§ What the exercise asks
Through the end of the data below, output every line exactly, beginning with the line that contains "C 1.118 2.415 14.903".
START Exercise inputs
Relaxed structures: Sr2ZrSnO6

In Sr2ZrSnO6, every Zr atom was replaced by Ti or Hf. Each began in the structure of Sr2ZrSnO6, and the atoms and the lattice relaxed within its symmetry.

Sr2TiSnO6 (Fm-3m), held on the lattice of Sr2ZrSnO6, relaxed in PBEsol (VASP):
{"group": "Fm-3m", "cell": {"a": 8.193}, "sites": [["O", "24e", 0, 0, 0.2562], ["Sn", "4a", 0, 0, 0], ["Sr", "8c", 0.25, 0.25, 0.25], ["Ti", "4b", 0, 0, 0.5]]}

Relaxed structures: CuO

The outermost plane of O on both faces of a (101) film of CuO was replaced by S or Se. The film has 16 atoms in its cell. They relaxed, at the in-plane lattice that an earlier step gave it.

A (101) film of CuO, about 10 Å thick, relaxed in PBE (VASP):
16
Lattice="5.9406 0 0 0 2.9457 0 0 0 21.9523" pbc="T T F"
O 0.43 1.473 6.595
Cu 1.543 0 7.091
Cu 4.618 1.473 7.172
O 2.756 1.473 7.636
O 4.897 1.473 9.217
Cu 3.036 1.473 9.649
Cu 0.073 0 9.777
O 1.227 1.473 10.319
O 3.352 1.473 11.633
Cu 4.507 0 12.175
Cu 1.543 1.473 12.303
O 5.623 1.473 12.735
O 1.824 1.473 14.316
Cu 5.902 1.473 14.781
Cu 3.037 0 14.861
O 4.15 1.473 15.357

A (101) film of CuO, about 10 Å thick, with S for the outermost O, relaxed in PBE (VASP):
16
Lattice="5.9406 0 0 0 2.9457 0 0 0 21.7628" pbc="T T F"
S 0.355 1.473 5.787
Cu 1.633 0 6.862
Cu 4.549 1.473 7.03
O 2.7 1.473 7.637
O 4.906 1.473 9.089
Cu 3.049 1.473 9.574
Cu 0.068 0 9.667
O 1.225 1.473 10.228
O 3.354 1.473 11.535
Cu 4.511 0 12.096
Cu 1.53 1.473 12.189
O 5.614 1.473 12.674
O 1.88 1.473 14.125
Cu 0.03 1.473 14.733
Cu 2.947 0 14.901
S 4.224 1.473 15.975

A (101) film of CuO, about 10 Å thick, with Se for the outermost O, relaxed in PBE (VASP):
16
Lattice="5.9406 0 0 0 2.9457 0 0 0 21.7628" pbc="T T F"
Se 0.292 1.473 5.554
Cu 1.649 0 6.837
Cu 4.488 1.473 7.017
O 2.659 1.473 7.672
O 4.906 1.473 9.065
Cu 3.05 1.473 9.581
Cu 0.066 0 9.654
O 1.22 1.473 10.23
O 3.36 1.473 11.533
Cu 4.513 0 12.108
Cu 1.529 1.473 12.182
O 5.614 1.473 12.697
O 1.92 1.473 14.091
Cu 0.091 1.473 14.746
Cu 2.931 0 14.925
Se 4.288 1.473 16.208

Relaxed structures: Ca3NSb

In Ca3NSb, a fraction x of the Ca atoms was replaced by Ba. Every composition used one cell of 10 atoms with 6 of these sites, and the atoms and the lattice relaxed.

Ba2CaNSb (P4/mmm), relaxed in PBE (VASP):
{"group": "P4/mmm", "cell": {"a": 5.554, "c": 4.939}, "sites": [["Ba", "2e", 0, 0.5, 0.5], ["Ca", "1c", 0.5, 0.5, 0], ["N", "1d", 0.5, 0.5, 0.5], ["Sb", "1a", 0, 0, 0]]}

Ba3NSb (Pm-3m), relaxed in PBE (VASP):
{"group": "Pm-3m", "cell": {"a": 5.524}, "sites": [["Ba", "3c", 0, 0.5, 0.5], ["N", "1b", 0.5, 0.5, 0.5], ["Sb", "1a", 0, 0, 0]]}

Relaxed structures from a DFT study of rutile TiO2; (100) film at -0.5% biaxial strain

They can include metastable forms, forms that only their symmetry keeps from distorting, and reference structures, such as a clean host or a free molecule. Many lattices were held, and may come from another functional. Learned potentials proposed many of the starting structures, and made any amorphous part.

A crystal, started in the rutile structure (TiO2), relaxed in PBEsol while clamped as a (100) film:
{"group": "Pnnm", "cell": {"a": 4.57, "b": 4.62, "c": 2.924}, "sites": [["O", "4g", 0.1983, 0.3068, 0], ["Ti", "2d", 0, 0.5, 0.5]]}

A crystal, started in the rutile structure (TiO2), relaxed in r2SCAN+rVV10 while clamped as a (100) film:
{"group": "Pnnm", "cell": {"a": 4.561, "b": 4.613, "c": 2.936}, "sites": [["O", "4g", 0.1987, 0.3071, 0], ["Ti", "2d", 0, 0.5, 0.5]]}

A crystal, started in the rutile structure (TiO2), relaxed in LDA while clamped as a (100) film:
{"group": "Pnnm", "cell": {"a": 4.529, "b": 4.582, "c": 2.904}, "sites": [["O", "4g", 0.1992, 0.3068, 0], ["Ti", "2d", 0, 0.5, 0.5]]}

Relaxed structures from a DFT study of these cases:
- the reaction C4H4N* + H2O → pyrrole + OH* at a full inhibitor layer of pyrrole (bound by pyrrole → C4H4N* + ½ H2; 4.0 per nm²) on bare Cu(111)
- H2O adsorbed on a full inhibitor layer of pyrrole (bound by pyrrole → C4H4N* + ½ H2; 4.0 per nm²) on bare Cu(111)

They can include metastable forms and reference structures, such as a clean host or a free molecule. Learned potentials proposed many of the starting structures, and made any amorphous part.

A slab (C20Cu108H21N5O), relaxed in r2SCAN+rVV10 with the first 54 atoms held:
155
Lattice="13.0813 0 0 -6.5407 11.3288 0 0 0 27.5" pbc="T T F"
Cu 2.907 0 6
Cu 7.267 0 6
Cu 11.628 0 6
Cu 0.727 1.259 6
Cu 5.087 1.259 6
Cu 9.448 1.259 6
Cu -1.454 2.518 6
Cu 2.907 2.518 6
Cu 7.267 2.518 6
Cu 0.727 3.776 6
Cu 5.087 3.776 6
Cu 9.448 3.776 6
Cu -1.454 5.035 6
Cu 2.907 5.035 6
Cu 7.267 5.035 6
Cu -3.634 6.294 6
Cu 0.727 6.294 6
Cu 5.087 6.294 6
Cu -1.454 7.552 6
Cu 2.907 7.552 6
Cu 7.267 7.552 6
Cu -3.634 8.811 6
Cu 0.727 8.811 6
Cu 5.087 8.811 6
Cu -5.814 10.07 6
Cu -1.454 10.07 6
Cu 2.907 10.07 6
Cu 1.454 0 8.056
Cu 5.814 0 8.056
Cu 10.174 0 8.056
Cu -0.727 1.259 8.056
Cu 3.634 1.259 8.056
Cu 7.994 1.259 8.056
Cu 1.454 2.518 8.056
Cu 5.814 2.518 8.056
Cu 10.174 2.518 8.056
Cu -0.727 3.776 8.056
Cu 3.634 3.776 8.056
Cu 7.994 3.776 8.056
Cu -2.907 5.035 8.056
Cu 1.454 5.035 8.056
Cu 5.814 5.035 8.056
Cu -0.727 6.294 8.056
Cu 3.634 6.294 8.056
Cu 7.994 6.294 8.056
Cu -2.907 7.552 8.056
Cu 1.454 7.552 8.056
Cu 5.814 7.552 8.056
Cu -5.087 8.811 8.056
Cu -0.727 8.811 8.056
Cu 3.634 8.811 8.056
Cu -2.907 10.07 8.056
Cu 1.454 10.07 8.056
Cu 5.814 10.07 8.056
Cu 13.058 0.001 10.136
Cu 2.165 1.24 10.108
Cu 6.525 1.226 10.102
Cu 10.902 1.223 10.124
Cu -0.005 2.479 10.12
Cu 4.357 2.493 10.091
Cu 8.719 2.496 10.074
Cu 10.896 3.743 10.08
Cu 2.187 3.778 10.099
Cu 6.532 3.787 10.08
Cu -0.01 5.016 10.06
Cu 4.331 5.039 10.081
Cu 8.717 5.019 10.141
Cu -2.232 6.274 10.103
Cu 2.175 6.286 10.104
Cu 6.555 6.278 10.109
Cu -0.004 7.533 10.064
Cu 8.714 7.529 10.096
Cu 4.336 7.558 10.126
Cu -2.173 8.809 10.083
Cu 2.201 8.791 10.149
Cu 6.523 8.787 10.1
Cu -4.359 10.07 10.069
Cu -0.012 10.069 10.115
Cu 4.35 10.062 10.14
Cu -2.172 11.319 10.15
Cu 2.157 11.311 10.141
Cu 7.23 2.527 12.025
Cu 9.392 1.22 12.107
Cu -1.374 2.507 12.149
Cu 2.896 2.537 12.101
Cu 0.717 3.785 12.067
Cu 5.06 3.802 12.074
Cu 9.445 3.786 12.098
Cu -1.449 5.022 12.07
Cu 0.654 6.257 12.084
Cu 5.129 6.277 12.058
Cu -1.462 7.517 12.079
Cu -3.63 8.805 12.059
Cu 0.704 8.751 12.065
Cu -5.765 10.026 12.054
Cu -3.621 11.303 12.146
Cu 0.769 1.236 12.224
Cu 5.037 1.333 12.186
Cu 2.871 5.01 12.192
Cu 7.237 4.978 12.216
Cu 7.277 7.55 12.156
Cu 5.106 8.746 12.186
Cu -1.483 9.98 12.203
Cu 2.833 10.023 12.204
Cu 0.687 11.319 12.222
Cu 5.12 11.275 12.216
Cu -3.595 6.296 12.253
Cu 2.904 7.491 12.26
O 10.208 2.477 13.464
N 2.674 6.299 13.884
N 8.628 6.169 14.017
N 4.517 10.597 13.964
N 6.559 0.073 14.136
N 0.987 1.286 14.125
H 9.2 0.307 14.27
C 5.718 1.16 14.289
H 8.45 4.052 14.303
H 4.628 5.503 14.299
H 0.653 6.89 14.322
C -0.779 10.292 14.321
C 3.186 10.695 14.336
H 6.135 2.155 14.398
H 10.42 2.402 14.402
C 7.979 5.018 14.438
H 6 9.126 14.423
H -0.326 9.315 14.442
H 1.037 3.407 14.474
H -4.726 8.222 14.513
C 4.954 9.393 14.474
C 4.398 0.753 14.565
C 3.602 5.589 14.631
C 7.982 7.212 14.628
H -5.491 10.535 14.583
C -2.11 10.663 14.588
C 1.523 6.335 14.655
H 3.566 1.385 14.848
C 1.118 2.415 14.903
H -2.916 10.012 14.888
C 1.119 0.214 14.969
C 2.822 9.595 15.129
C 3.945 8.776 15.222
C 6.971 5.349 15.352
C 6.971 6.742 15.468
H 1.866 9.453 15.609
C 3.05 5.198 15.836
H 4.021 7.842 15.755
H 6.347 4.649 15.888
C 1.724 5.679 15.853
H 6.336 7.342 16.101
C 1.323 2.058 16.223
C 1.321 0.643 16.266
H 3.549 4.639 16.612
H 0.997 5.563 16.642
H 1.447 0.017 17.136
H 1.447 2.735 17.054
END Exercise inputs
§ Task solution
C 1.118 2.415 14.903
H -2.916 10.012 14.888
C 1.119 0.214 14.969
C 2.822 9.595 15.129
C 3.945 8.776 15.222
C 6.971 5.349 15.352
C 6.971 6.742 15.468
H 1.866 9.453 15.609
C 3.05 5.198 15.836
H 4.021 7.842 15.755
H 6.347 4.649 15.888
C 1.724 5.679 15.853
H 6.336 7.342 16.101
C 1.323 2.058 16.223
C 1.321 0.643 16.266
H 3.549 4.639 16.612
H 0.997 5.563 16.642
H 1.447 0.017 17.136
H 1.447 2.735 17.054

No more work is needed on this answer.